As do I..., but to make the Hazmat and charges livable, a large portion must be ordered from some place like Graf & Son, and to comply with my local laws, several of us have to make a joint order. I hate for a newbie to run afoul of some local ordinance by doing the same, alone.

LD
 
Nah. I order all of mine online. It gets delivered usually FedEx adult signature. Track of the Wolf, Powder Valley, etc wherever you can find it.

wm
This poster didn’t say the normal “I can’t find blackpowder in my area” that I see all the time, so I’m not busting his chops. One the other hand it baffles me that people will spend $1000-$2000 on a kit or more for a completed gun and won’t spend a $100 for several pounds of real blackpowder and shipping.
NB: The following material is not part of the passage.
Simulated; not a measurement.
{"formula": "Ag2PbSnF8", "space_group": "P2/m", "property": "spin–orbit splittings at the band edges", "method": {"name": "r²SCAN with spin–orbit coupling", "program": "dft", "known_error": "In our tests on 11 semiconductors with no atom heavier than tellurium, r²SCAN's split-off energies were typically 5% under the measured ones (in Carrier and Wei, arXiv:cond-mat/0403409), while its gaps are usually too narrow, and its spin splittings have had only one test against measurement (Sakano et al., arXiv:1205.3005)."}, "notes": ["The bands, and so the gap, were made self-consistent with spin–orbit coupling, with no atom moved.", "The crystal has an inversion, which with time reversal keeps every level twofold, so no band's spins are split.", "Coordinates of k are in the reciprocal axes of the conventional cell.", "The remaining notes are on the crystal's structure and ground state.", "r²SCAN puts Cu's and Ag's filled d levels too high, so such a compound's gap is typically 1 to 2 eV too narrow, and can close."], "structure": {"cell": {"a": 4.304, "b": 7.649, "c": 5.604, "beta": 97.29}, "sites": [["Ag", "2i", 0, 0.2471, 0], ["Pb", "1g", 0.5, 0, 0.5], ["Sn", "1h", 0.5, 0.5, 0.5], ["F", "2m", -0.0177, 0, 0.2557], ["F", "2n", 0.0983, 0.5, 0.2877], ["F", "4o", 0.4043, 0.3014, 0.7106]], "relaxed_in": "r²SCAN", "starting_structure": "a calculated one from the Alexandria database"}, "values": {"r²SCAN_gap_without_the_coupling_eV": 2.28, "r²SCAN_gap_with_the_coupling_eV": 2.18, "valence_top_at": "Γ", "conduction_bottom_at": "zone-boundary point k = (0, 0.5, 0)", "valence_spin_splitting_meV": 0, "valence_spin_splitting_coefficient_α_eV_Å": 0, "conduction_spin_splitting_meV": 0, "conduction_spin_splitting_coefficient_α_eV_Å": 0}, "ground_state": {"method": "r²SCAN", "program": "dft", "energy_above_hull_meV_per_atom": 42, "magnetic_order": "none"}, "notes_on_the_results": {"notes": ["Without the coupling, neither edge is a threefold level that lies clear of the other bands, so no split-off energy is given."]}, "run_times": {"this_property": ["r²SCAN+SOC single point with band energies (12 atoms, 48 k-points, with a search for the band edges over many further k-points): 10 s on 16 vCPUs (Intel Xeon)."]}}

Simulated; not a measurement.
{"formula": "TiRu", "space_group": "Pm-3m", "property": "relaxed structure and ground state", "method": {"name": "BLYP", "program": "dft", "in_general": "The crystal is relaxed with density functional theory in a plane-wave PAW code, using BLYP, a GGA functional, with spin. DFT starts from a learned potential's guess (PET-MAD or PET-OMat) where that lies near the starting structure, and from the starting structure too where the guess goes far. A few collinear magnetic orders are tried wherever a moment survives, and the relaxation keeps the starting symmetry unless such an order lowers it. All this is at 0 K, for perfectly ordered crystals, without zero-point energy, spin–orbit coupling, a Hubbard U or long-range dispersion forces."}, "values": {"volume_Å3_per_atom": 15.16, "density_g_per_cm3": 8.16, "formation_energy_eV_per_atom": -0.776, "band_gap_eV": 0.0, "magnetic_order": "none"}, "structure": {"cell": {"a": 3.118}, "sites": [["Ti", "1a", 0, 0, 0], ["Ru", "1b", 0.5, 0.5, 0.5]], "relaxed_in": "BLYP", "starting_structure": "a measured one from the Crystallography Open Database", "before_relaxation": {"space_group": "Pm-3m", "cell": {"a": 3.07}, "sites": [["Ti", "1a", 0, 0, 0], ["Ru", "1b", 0.5, 0.5, 0.5]]}}, "measured": ["Measured at an unlisted temperature: a = 3.070 Å (Russian Metallurgy, page 155, 1973; COD 1537946). The relaxed volume is 4.8% larger."], "notes_on_the_results": {"notes": ["Relaxed TiRu: space group Pm-3m, 2 atoms in the primitive cell, 15.16 Å³ per atom, 8.16 g/cm³", "Neighbours: Ti has 8 Ru at 2.70 Å and 6 Ti at 3.12 Å. Ru has 8 Ti at 2.70 Å and 6 Ru at 3.12 Å.", "Formation energy: −0.776 eV per atom, from hcp Ti (space group P6_3/mmc) and hcp Ru (space group P6_3/mmc).", "Magnetism: no moments. No lower state came from starting with parallel spins.", "Band gap (BLYP): none, so it is a metal. Its electrons could fill whole bands, but these overlap the next by at least 1.44 eV. The density of states at the Fermi level, averaged over about 0.1 eV, is 0.29 per eV per atom."]}, "run_times": {"this_calculation": ["BLYP single point, 4 runs (2 atoms): from 2 s (2,048 k-points, light settings) to 3 s (2,048 k-points, spin-polarised, light settings) on 4 vCPUs, summing to 11 s.", "BLYP relaxation, 2 runs (2 atoms): 4 s (3,456 k-points, 5 steps) and 4 s (6,912 k-points, 4 steps) on 4 vCPUs.", "BLYP single point with band energies (2 atoms, 1,458 k-points, bands at 231 k-points): 3 s on 4 vCPUs (Intel Xeon).", "Together these used 88 vCPU-seconds."]}}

You can get approximately 100 shots or more per pound and at least three pounds of powder +shipping for around $100. You’ll not find many shooting sports that you can fire 300 rounds for $100. Sorry for hijacking the thread with a rant.
 
The mink oil shoe liquid probably doesn't contain any mink oil. Fortunately, patch lubricant can be forgiving, but the Mink Oil sold by Track of the Wolf is far better both for patches and also for shoes. In any event, the TotW Mink Oil is better used for lubricating patches when hunting as it doesn't dry out while protecting the barrel from rust.
 
Once again Thank You all for sharing your knowledge and expertise. This is a wonderful forum and is nice to know there is a wealth of good information at my fingertips. Yes I did get rid of the Hogdon powder and I'll be sure to use real black powder as you mentioned . Yes Calif. gun & ammo laws are pretty crazy causing people to horde everything but this is everywhere! O-Yes I will have limited and well supervised tasks for the kids. Last week we built a leather possible bag some small pouches and will soon start on a measuring & powder horn. Already having lots of fun........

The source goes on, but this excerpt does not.